ARCOSANTI AND THE WORLD
Housing Policy and Us
By
Jeff Stein
News this week from the NEW YORK TIMES. Their Sunday editorial, “Americans need More Neighbors” is a clear way of restating Arcosanti’s central theme, something we’ve been trying to describe by example in the Arizona desert for two generations. That is, there are all sorts of reasons – from human evolution, to our own mental and physical health, to the health of the rest of life on earth – that we should stop living as hermits in a thin film of single family houses spread-out over miles, miles that can only be traversed by machines.
As the TIMES states, “That’s why a recent breakthrough in Minneapolis is so important. The city’s political leaders have constructed a broad consensus in favor of more housing. And the centerpiece is both simple and brilliant: Minneapolis is ending single family zoning.” According to Minneapolis (and according to us, too) single family houses contribute to climate change, constrain the economic potential of cities, and they drive up the cost of housing.
Minneapolis mayor Jacob Frey points out that, “cities are in constant evolution,” and single family housing limits that . “Residents – especially younger residents – want to live in a different kind of city than did their parents,” mayor Frey says. “Dense, diverse, vibrant.”
And coming next: the Oregon legislature is considering a statewide ban on single-family housing / zoning. Understanding (rightfully so!) that at the very least duplexes and triplexes are cheaper to build and more sustainable in terms of energy and resource use and sociability.
After that, of course, someone should be building more neighborhoods like Arcosanti’s East Crescent, designed for a bit more complexity than mere housing can provide. Segregate the performing arts in so-called Cultural Centers on the edge of a city? Why not integrate the arts in the middle of your own urban neighborhood!

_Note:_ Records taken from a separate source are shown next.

Si 0.568 8.268 8.303
Pt -1.819 8.435 8.303
Pt 3.903 10.042 8.303
Si 0.131 11.739 8.303
Si -3.196 12.406 8.303
Pt 1.618 0.219 10.106
Pt 7.341 1.826 10.106
Si 4.953 1.993 10.106
Si 1.627 2.66 10.106
Pt 5.949 4.357 10.106
Pt 3.577 5.964 10.106
Si 1.19 6.131 10.106
Si 5.958 6.798 10.106
Pt 2.185 8.495 10.106
Pt -0.187 10.102 10.106
Si -2.574 10.269 10.106
Si 2.194 10.936 10.106
Si 3.907 7.644 11.847
Si 8.058 0.005 11.879
Pt 5.68 0.187 11.913
Pt 3.332 1.821 11.899
Si -0.454 3.462 11.915
Si 4.304 4.123 11.896
Pt 1.89 4.284 11.901
Si 0.576 8.244 11.915
Pt -1.827 8.449 11.879
Pt 3.886 10.068 11.92
Si 0.152 11.785 11.861
Pt -0.414 5.917 11.971
Pt 3.534 5.984 13.548
Pt -0.136 10.134 13.55
Pt 1.608 0.271 13.582
Pt 7.295 1.85 13.701
Pt 5.889 4.354 13.694
Si 6.054 6.781 13.714
Pt 2.171 8.478 13.721
Si -2.51 10.285 13.68
Si 2.227 10.916 13.725
Si 4.899 2.017 13.795
Si 1.587 2.697 13.791
Si 1.14 6.087 13.886
Si 4.055 7.661 15.254
Si 0.075 0.016 15.435
Si 0.143 11.684 15.446
Pt -1.693 8.475 15.453
Pt 5.719 0.034 15.589
Pt 3.302 1.702 15.605
Si -0.588 3.47 15.612
Si 4.259 4.498 15.568
Pt 4.145 10.106 15.608
Pt 1.868 4.297 15.672
Pt -0.546 5.927 15.741
Si 0.698 8.082 15.673
Pt 4.806 6.361 17.008
Pt 7.481 1.637 17.101
Pt 2.599 8.208 17.064
Pt 0.353 10.007 17.091
Pt -1.512 12.269 17.108
Pt 5.663 3.72 17.217
Si 1.63 2.46 17.329
Si 4.889 1.467 17.421
Si 2.499 5.852 17.417
Si -2.117 9.939 17.387
Si 2.687 10.799 17.412
Si -0.93 6.158 18.208
N 4.374 0.898 18.993
N 1.947 2.755 19.017
N -2.327 9.458 19.043
N 3.328 11.257 18.974
N -0.446 4.745 19.147
N 2.435 5.581 19.12
N 5.534 6.511 19.102
N -0.007 7.376 19.105
N 7.163 1.795 19.217
N 4.825 3.722 19.226
N 2.94 8.409 19.202
N 0.549 10.337 19.221
N -1.778 12.295 19.21
Ti 7.79 0.191 20.024
Ti 1.202 8.712 20.015
Ti 2.598 1.134 20.055
Ti 3.167 3.979 20.091
Ti 3.724 6.87 20.133
Ti 4.051 9.71 20.132
Ti 5.479 2.11 20.246
Ti 0.185 3.092 20.175
Ti -1.105 10.717 20.184
Ti 1.691 11.629 20.192
Ti 5.949 4.916 20.308
Ti 0.799 5.893 20.292
Ti -1.644 7.869 20.259
N 6.046 0.496 21.431
N 0.806 1.475 21.416
N 3.665 2.421 21.426
N 4.699 8.149 21.419
N -0.525 9.093 21.447
N 2.327 10.05 21.421
N 5.151 11.013 21.427
N -0.015 11.995 21.396
N 6.588 3.372 21.495
N 1.338 4.324 21.456
N 4.182 5.293 21.464
N -1.024 6.243 21.524
N 1.836 7.197 21.468
Ti 4.266 0.822 22.645
Ti 1.958 2.761 22.648
Ti -2.294 9.409 22.64
Ti 0.587 10.358 22.629
Ti -1.747 12.302 22.588
Ti 7.152 1.767 22.683
Ti 4.844 3.705 22.686
Ti -0.434 4.639 22.743
Ti 2.456 5.573 22.68
Ti 5.326 6.583 22.702
Ti 0.113 7.532 22.692
Ti 2.957 8.471 22.666
Ti 3.457 11.368 22.651
N 2.522 1.155 23.836
N -1.157 10.698 23.808
N 7.772 0.203 23.875
N 5.445 2.106 23.906
N 0.21 3.052 23.915
N 3.064 4.031 23.901
N 5.928 4.947 23.935
N 0.762 5.928 23.904
N 3.586 6.891 23.91
N -1.656 7.849 23.885
N 1.215 8.792 23.912
N 4.077 9.744 23.863
N 1.731 11.648 23.867
Ti 5.114 11.048 25.039
Ti -0.036 12.025 25.023
Ti 3.632 2.417 25.085
Ti 4.222 5.312 25.14
Ti -1.076 6.224 25.147
Ti -0.537 9.072 25.072
Ti 5.943 0.548 25.24
Ti 0.83 1.435 25.156
Ti 1.863 7.231 25.199
Ti 2.189 10.071 25.198
Ti 6.512 3.394 25.276
Ti 1.32 4.336 25.307
Ti 4.711 8.229 25.317
N 4.285 0.805 26.105
N 1.947 2.733 26.114
N -0.403 4.646 26.121
N 5.365 6.604 26.11
N 2.974 8.532 26.129
N -2.174 9.565 26.226
N 0.38 10.431 26.229
N 3.479 11.36 26.211
N -1.736 12.196 26.184
N 7.163 1.772 26.314
N 4.736 3.629 26.338
N 0.146 7.483 26.288
N 2.585 5.684 26.357
Si -1.251 10.784 27.123
Si 4.222 3.06 27.91
Si 3.227 6.142 27.919
Si -0.064 7.002 27.944
Si 3.415 11.089 27.914
Si 7.48 2.067 28.002
Pt 3.448 0.807 28.114
Pt 1.63 2.89 28.23
Pt -0.669 4.672 28.223
Pt 5.56 6.934 28.24
Pt 3.315 8.734 28.266
Pt 1.107 10.58 28.324
Pt -1.635 11.014 29.589
Pt 7.242 0.23 29.658
Si 1.604 1.057 29.719
Pt 5.808 2.826 29.725
Pt 3.391 4.494 29.741
Pt 1.768 6.835 29.722
Si 5.216 8.859 29.657
Si 4.851 0.029 29.763
Si 0.941 4.511 29.895
Si 5.771 5.257 29.884
Pt -0.488 8.466 29.877
Si 1.859 9.28 30.076
Si 4.774 10.854 31.445
Si 7.524 1.83 31.54
Si 4.213 2.509 31.536
Pt 3.223 0.172 31.637
Pt 1.816 2.676 31.63
Si 3.688 6.025 31.606
Pt 3.744 8.463 31.61
Si -0.139 10.16 31.617
Pt -0.591 4.255 31.749
Si 0.33 6.655 31.651
Pt 6.051 6.806 31.781
Pt 2.381 10.956 31.782
Pt 7.221 0.242 33.428
Si 4.808 0.402 33.434
Si 1.471 1.064 33.415
Pt 5.779 2.705 33.431
Pt 3.432 4.339 33.417
Pt 2.029 6.872 33.409
Si 5.34 8.696 33.415
Pt -1.766 11.023 33.359
Si 1.054 4.521 33.451
Si 5.763 5.155 33.469
Pt -0.353 8.491 33.451
Si 2.008 9.296 33.482
Pt 3.163 0.168 35.224
Si 7.485 1.866 35.224
Si 4.159 2.533 35.224
Pt 1.772 2.699 35.224
Pt -0.601 4.306 35.224
Si 3.722 6.004 35.224
Si 0.395 6.671 35.224
Pt 6.102 6.837 35.224
Pt 3.73 8.444 35.224
Si -0.042 10.142 35.224
Si 4.726 10.809 35.224
Pt 2.338 10.975 35.224
Pt 7.168 0.229 37.027
Si 4.78 0.395 37.027
Si 1.454 1.062 37.027
Pt 5.776 2.76 37.027
Pt 3.404 4.367 37.027
Si 1.016 4.533 37.027
Si 5.784 5.2 37.027
Pt 2.012 6.898 37.027
Pt -0.36 8.505 37.027
Si 5.347 8.671 37.027
Si 2.021 9.338 37.027
Pt -1.752 11.036 37.027
Pt 3.163 0.168 38.83
Si 7.485 1.866 38.83
Si 4.159 2.533 38.83
Pt 1.772 2.699 38.83
Pt -0.601 4.306 38.83
Si 3.722 6.004 38.83
Si 0.395 6.671 38.83
Pt 6.102 6.837 38.83
Pt 3.73 8.444 38.83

There’s a lot to look forward to, both at Arcosanti and, you know, pretty-much everywhere else, too. Remember the work you have done here? Do some more, will you, wherever you are! Recall that Hopi saying: “Bloom where you’re planted.” And please, lets hear how you’re doing that.
By the way, we’re listening to the wonderful FORM | Arcosanti performer Julie Byrne right now, and you can, too:
https://juliembyrne.bandcamp.com/album/not-even-happiness
Cheers!
Jeff
4 Comments
Thanks Jeff for this great first entry in our Arco Alumni blog, with the news from Minneapolis.
I am an alum from summer of 1974, Cube living then. Yes, we need to keep working on housing issues in our cities.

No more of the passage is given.